According to the passage on using up food, how many tons of food waste do Americans generate each year? Please take the figure from the passage.

BEGIN Passage to read

I’m in a Use-It-Up frenzy at the moment; bought more fresh food than Leandro and I could consume during a week in which we were unexpectedly invited to dinner at other people’s houses and even if I could afford the waste, I have a really hard time throwing out food.

(For more on the food we throw away  visit Jonathan Bloom at Wasted Food; or the E.P.A. — where you’ll find out that Americans generate 34 million tons of food waste each year; or this NYTimes article from 2008 which says “As it turns out, Americans waste an astounding amount of food — an estimated 27 percent of the food available for consumption, according to a government study” ).

So, no real recipe today, but a serving suggestion of flavors and textures that worked well in a “scrappy” snack…horrid pun intended.

END Passage to read
BEGIN Excerpted records

Relaxed structures: CdSnO3

In CdSnO3, one Sn atom in 8 was replaced by Cu or Au. All runs used one cell of 40 atoms, in which the atoms and the lattice relaxed.

Cu substituting for Sn in CdSnO3 (R-3), 1 in 8, spin-polarized, relaxed in r2SCAN:
{"group": "R3", "cell": {"a": 10.875, "c": 14.991}, "sites": [["Cd", "3a", 0, 0, 0.1339], ["Cd", "3a", 0, 0, 0.8624], ["Cd", "9b", 0.0023, 0.5007, 0.1354], ["Cd", "9b", 0.1686, 0.3392, 0.2007], ["Cu", "3a", 0, 0, 0.6599], ["O", "9b", 0.0074, 0.8595, 0.7407], ["O", "9b", 0.0077, 0.8148, 0.0761], ["O", "9b", 0.0089, 0.3168, 0.077], ["O", "9b", 0.0246, 0.1662, 0.5932], ["O", "9b", 0.0264, 0.676, 0.5882], ["O", "9b", 0.1499, 0.4702, 0.5888], ["O", "9b", 0.1569, 0.0138, 0.2568], ["O", "9b", 0.1774, 0.1512, 0.4098], ["Sn", "3a", 0, 0, 0.3453], ["Sn", "9b", 0.0013, 0.5, 0.6542], ["Sn", "9b", 0.0069, 0.5044, 0.3454]]}

Cu substituting for Sn in CdSnO3 (R-3), 1 in 8, spin-polarized, relaxed in PBEsol:
{"group": "R3", "cell": {"a": 10.885, "c": 14.92}, "sites": [["Cd", "3a", 0, 0, 0.1332], ["Cd", "3a", 0, 0, 0.863], ["Cd", "9b", 0.0024, 0.5007, 0.1348], ["Cd", "9b", 0.1685, 0.3396, 0.2016], ["Cu", "3a", 0, 0, 0.6596], ["O", "9b", 0.0063, 0.8596, 0.7411], ["O", "9b", 0.0081, 0.8152, 0.0768], ["O", "9b", 0.0094, 0.3172, 0.0777], ["O", "9b", 0.0247, 0.1661, 0.5925], ["O", "9b", 0.0263, 0.6765, 0.5873], ["O", "9b", 0.1507, 0.4705, 0.5882], ["O", "9b", 0.1564, 0.0133, 0.2561], ["O", "9b", 0.1779, 0.1517, 0.4105], ["Sn", "3a", 0, 0, 0.3457], ["Sn", "9b", 0.0014, 0.5, 0.6538], ["Sn", "9b", 0.0071, 0.5046, 0.3458]]}

Au substituting for Sn in CdSnO3 (R-3), 1 in 8, spin-polarized, relaxed in r2SCAN:
40
Lattice="-5.4758 -3.145 5.0173 5.455 -3.1743 4.9761 -0.0358 6.3639 5.0249" pbc="T T T"
Cd -0.018 0.016 2.019
O 0.906 -1.325 3.862
O -1.645 -0.144 3.855
O 0.667 1.514 3.87
Sn -2.758 -1.57 4.835
Sn 2.704 -1.577 4.811
Sn -0.028 3.195 4.819
Sn -0.031 0.026 5.197
O 2.052 -3.078 6.131
O 4.339 -1.414 6.146
O -0.735 1.711 6.146
O -3.451 -3.051 6.166
O -1.144 -1.39 6.172
O -3.702 -0.23 6.184
O 1.76 -0.233 6.157
O 1.573 3.345 6.175
O -0.979 4.539 6.156
Cd 0.008 -3.106 7.016
Cd 2.676 1.606 6.988
Cd -2.754 1.574 7.07
Cd -2.743 -1.554 8.019
Cd 2.73 -1.553 7.998
Cd -0.065 3.218 8.004
O 0.71 -1.789 8.797
O 3.647 0.309 8.805
O 3.334 3.103 8.838
O 0.903 -4.545 8.865
O -1.681 -3.287 8.881
O -1.807 0.272 8.937
O -4.377 1.472 8.873
O 1.012 1.483 8.892
O -2.096 3.111 8.895
Au -0.015 0.051 9.89
Sn -0.024 -3.147 10.165
Sn 2.692 1.624 10.167
Sn -2.765 1.637 10.255
O -0.738 -1.43 11.111
O 1.617 0.126 11.102
O -1.057 1.461 11.34
Cd -0.076 0.033 12.993

Au substituting for Sn in CdSnO3 (R-3), 1 in 8, spin-polarized, relaxed in PBEsol:
40
Lattice="-5.4814 -3.1503 4.9952 5.4628 -3.177 4.9582 -0.0324 6.3628 4.999" pbc="T T T"
Cd -0.016 0.013 2.001
O 0.904 -1.33 3.835
O -1.643 -0.138 3.828
O 0.674 1.507 3.842
Sn -2.758 -1.573 4.806
Sn 2.709 -1.58 4.785
Sn -0.027 3.193 4.791
Sn -0.028 0.023 5.181
O -3.454 -3.053 6.148
O 2.052 -3.076 6.119
O 4.346 -1.424 6.128
O 1.772 -0.235 6.141
O -0.734 1.714 6.132
O -0.975 4.538 6.136
O -1.145 -1.402 6.156
O -3.699 -0.233 6.166
O 1.577 3.34 6.158
Cd 2.679 1.603 6.949
Cd 0.009 -3.108 6.983
Cd -2.754 1.571 7.025
Cd -2.746 -1.559 7.993
Cd 2.731 -1.561 7.975
Cd -0.058 3.208 7.98
O 0.904 -4.538 8.81
O -1.673 -3.292 8.825
O 0.704 -1.764 8.765
O 3.648 0.299 8.756
O -4.374 1.47 8.819
O -2.095 3.1 8.835
O 3.342 3.091 8.783
O -1.799 0.257 8.892
O 1.008 1.467 8.85
Au -0.016 0.041 9.852
Sn -0.022 -3.151 10.13
Sn 2.695 1.616 10.129
Sn -2.761 1.628 10.21
O -0.742 -1.426 11.077
O 1.609 0.112 11.065
O -1.023 1.447 11.272
Cd -0.069 0.025 12.959

Relaxed structures: InGa3N4

In InGa3N4, one N atom in 16 (site 1 of 4) was replaced by O or P. All runs used one cell of 32 atoms, in which the atoms and the lattice relaxed.

InGa3N4 (P3m1), relaxed in PBEsol (Quantum ESPRESSO):
{"group": "P3m1", "cell": {"a": 3.263, "c": 10.707}, "sites": [["Ga", "1b", "1/3", "2/3", 0.9996], ["Ga", "1c", "2/3", "1/3", 0.2393], ["Ga", "1c", "2/3", "1/3", 0.7601], ["In", "1b", "1/3", "2/3", 0.499], ["N", "1b", "1/3", "2/3", 0.2968], ["N", "1b", "1/3", "2/3", 0.8176], ["N", "1c", "2/3", "1/3", 0.0572], ["N", "1c", "2/3", "1/3", 0.5804]]}

O substituting for N (site 1 of 4) in InGa3N4 (P3m1), 1 in 16, relaxed in PBEsol (Quantum ESPRESSO):
{"group": "P3m1", "cell": {"a": 6.51, "c": 10.794}, "sites": [["Ga", "1a", 0, 0, 0.2267], ["Ga", "1a", 0, 0, 0.7617], ["Ga", "1b", "1/3", "2/3", 0.0018], ["Ga", "3d", 0.0002, 0.5001, 0.2407], ["Ga", "3d", 0.001, 0.5005, 0.7622], ["Ga", "3d", 0.3351, 0.1675, 0.9994], ["In", "1b", "1/3", "2/3", 0.5033], ["In", "3d", 0.3313, 0.1657, 0.5041], ["N", "1a", 0, 0, 0.9438], ["N", "1b", "1/3", "2/3", 0.1833], ["N", "1b", "1/3", "2/3", 0.7043], ["N", "3d", 0.001, 0.5005, 0.9434], ["N", "3d", 0.3339, 0.1669, 0.7055], ["N", "3d", 0.3353, 0.1677, 0.1812], ["N", "3d", 0.5008, 0.0017, 0.42], ["O", "1a", 0, 0, 0.4055]]}

P substituting for N (site 1 of 4) in InGa3N4 (P3m1), 1 in 16, relaxed in PBEsol (Quantum ESPRESSO):
{"group": "P3m1", "cell": {"a": 6.586, "c": 10.903}, "sites": [["Ga", "1a", 0, 0, 0.2075], ["Ga", "1a", 0, 0, 0.7626], ["Ga", "1b", "1/3", "2/3", 0.0047], ["Ga", "3d", 0.005, 0.5025, 0.7641], ["Ga", "3d", 0.3388, 0.1694, 0.9961], ["Ga", "3d", 0.5013, 0.0027, 0.241], ["In", "1b", "1/3", "2/3", 0.4956], ["In", "3d", 0.3559, 0.178, 0.5142], ["N", "1a", 0, 0, 0.9436], ["N", "1b", "1/3", "2/3", 0.1852], ["N", "1b", "1/3", "2/3", 0.7003], ["N", "3d", 0.0042, 0.5021, 0.9424], ["N", "3d", 0.3368, 0.1684, 0.7112], ["N", "3d", 0.3407, 0.1704, 0.1744], ["N", "3d", 0.5015, 0.003, 0.4196], ["P", "1a", 0, 0, 0.4113]]}

P substituting for N (site 1 of 4) in InGa3N4 (P3m1), 1 in 16, relaxed in r2SCAN (VASP):
{"group": "P3m1", "cell": {"a": 6.608, "c": 10.926}, "sites": [["Ga", "1a", 0, 0, 0.2086], ["Ga", "1a", 0, 0, 0.7633], ["Ga", "1b", "1/3", "2/3", 0.0045], ["Ga", "3d", 0.0044, 0.5022, 0.7644], ["Ga", "3d", 0.3387, 0.1693, 0.9965], ["Ga", "3d", 0.5013, 0.0027, 0.2406], ["In", "1b", "1/3", "2/3", 0.495], ["In", "3d", 0.3557, 0.1778, 0.5135], ["N", "1a", 0, 0, 0.9438], ["N", "1b", "1/3", "2/3", 0.1848], ["N", "1b", "1/3", "2/3", 0.7009], ["N", "3d", 0.0038, 0.5019, 0.9426], ["N", "3d", 0.3368, 0.1684, 0.7114], ["N", "3d", 0.3403, 0.1702, 0.1745], ["N", "3d", 0.5016, 0.0032, 0.4191], ["P", "1a", 0, 0, 0.4119]]}
Relaxed structures: HfC

Films of HfC with (110) faces were cut to different thicknesses. Each has the bulk's composition, and bare surfaces. The in-plane lattice was held at the bulk's, and all atoms relaxed.

The (110) surface of HfC (Fm-3m), 4.8 Å film, relaxed in LDA (Quantum ESPRESSO):
6
Lattice="3.2364 0 0 0 4.5769 0 0 0 16.2258" pbc="T T F"
C 1.618 0 6.553
Hf 1.618 2.288 6.6
Hf 0 0 8.113
C 0 2.288 8.113
Hf 1.618 2.288 9.626
C 1.618 0 9.673

The (110) surface of HfC (Fm-3m), 14.5 Å film, relaxed in LDA (Quantum ESPRESSO):
18
Lattice="3.2364 0 0 0 4.5769 0 0 0 25.9031" pbc="T T F"
C 1.618 0 6.533
Hf 1.618 2.288 6.607
C 0 2.288 8.026
Hf 0 0 8.075
C 1.618 0 9.709
Hf 1.618 2.288 9.756
Hf 0 0 11.338
C 0 2.288 11.32
C 1.618 0 12.952
Hf 1.618 2.288 12.952
Hf 0 0 14.565
C 0 2.288 14.583
Hf 1.618 2.288 16.147
C 1.618 0 16.194
Hf 0 0 17.828
C 0 2.288 17.877
Hf 1.618 2.288 19.296
C 1.618 0 19.37

The (110) surface of HfC (Fm-3m), 19.4 Å film, relaxed in LDA (Quantum ESPRESSO):
24
Lattice="3.2364 0 0 0 4.5769 0 0 0 30.7418" pbc="T T F"
C 1.618 0 6.533
Hf 1.618 2.288 6.605
C 0 2.288 8.023
Hf 0 0 8.065
C 1.618 0 9.708
Hf 1.618 2.288 9.751
Hf 0 0 11.33
C 0 2.288 11.311
C 1.618 0 12.943
Hf 1.618 2.288 12.956
Hf 0 0 14.56
C 0 2.288 14.558
C 1.618 0 16.183
Hf 1.618 2.288 16.182
Hf 0 0 17.785
C 0 2.288 17.798
C 1.618 0 19.431
Hf 1.618 2.288 19.412
Hf 0 0 20.99
C 0 2.288 21.033
C 1.618 0 22.719
Hf 1.618 2.288 22.677
Hf 0 0 24.137
C 0 2.288 24.208

Relaxed structures from a DFT study of these cases:
- bulk polar (Pca21) ZrO2; stress-free
- bulk fluorite-type CoSi2; stress-free
- a shorted capacitor of polar (Pca21) ZrO2 (001) between Co-ended CoSi2(001) electrodes; 8 cation planes thick, fluorite-type CoSi2 strained to fit the film, abrupt single-domain model

They can include metastable forms, forms that only their symmetry keeps from distorting, and reference structures, such as a clean host or a free molecule. Many lattices were held, and may come from another functional. Learned potentials proposed many of the starting structures, and made any amorphous part.

A periodic stack of film and electrode (8 Co, 32 O, 12 Si and 16 Zr atoms), relaxed in r2SCAN+rVV10 with its third lattice vector free:
68
Lattice="0 5.0591 0 -5.2694 0 0 -0.0048 0.0055 29.8733" pbc="T T T"
Zr -2.837 2.678 0.017
Zr -0.202 4.889 0.02
O -1.98 0.904 0.568
O -4.614 1.604 0.567
O -1.292 3.57 1.263
O -3.926 3.995 1.264
Zr -5.136 2.589 2.546
Zr -2.501 4.973 2.547
O -0.703 0.851 3.131
O -3.339 1.651 3.132
O -1.418 3.565 3.78
O -4.052 3.996 3.78
Zr -2.835 2.612 5.084
Zr -0.2 4.947 5.085
O -2.005 0.85 5.651
O -4.639 1.65 5.652
O -1.289 3.562 6.319
O -3.923 3.996 6.319
Zr -5.136 2.605 7.615
Zr -2.502 4.952 7.615
O -0.694 0.843 8.175
O -3.329 1.656 8.175
O -1.413 3.56 8.852
O -4.047 3.998 8.852
Zr -2.839 2.606 10.143
Zr -0.204 4.952 10.143
O -2.024 0.827 10.677
O -4.659 1.671 10.677
O -1.298 3.553 11.387
O -3.933 4.005 11.387
Zr -5.127 2.603 12.66
Zr -2.492 4.957 12.66
O -0.643 0.787 13.125
O -3.277 1.714 13.125
O -1.384 3.537 13.92
O -4.018 4.024 13.92
Zr -2.854 2.592 15.137
Zr -0.22 4.97 15.137
O -2.147 0.688 15.426
O -4.781 1.814 15.427
O -1.357 3.509 16.465
O -3.992 4.053 16.464
O -0.506 0.618 17.475
O -3.138 1.889 17.48
Zr -5.127 2.534 17.502
Zr -2.495 5.031 17.498
Co -0.181 0.025 19.245
Co -2.806 2.502 19.245
Si -4.127 3.798 20.544
Si -1.492 3.791 20.534
Si -4.134 1.264 20.614
Si -1.495 1.269 20.632
Co -0.169 2.547 21.987
Co -2.804 5.046 21.984
Si -4.122 1.264 23.325
Si -1.491 1.27 23.342
Si -4.123 3.799 23.365
Si -1.487 3.796 23.359
Co -0.17 0.062 24.766
Co -2.816 2.473 24.766
Si -4.133 3.791 25.964
Si -1.5 3.802 25.962
Si -4.135 1.272 26.294
Si -1.499 1.262 26.28
Co -0.195 2.744 27.488
Co -2.828 4.85 27.489
O -1.552 3.739 28.61
O -4.186 3.847 28.611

END Excerpted records

## Response
34 million tons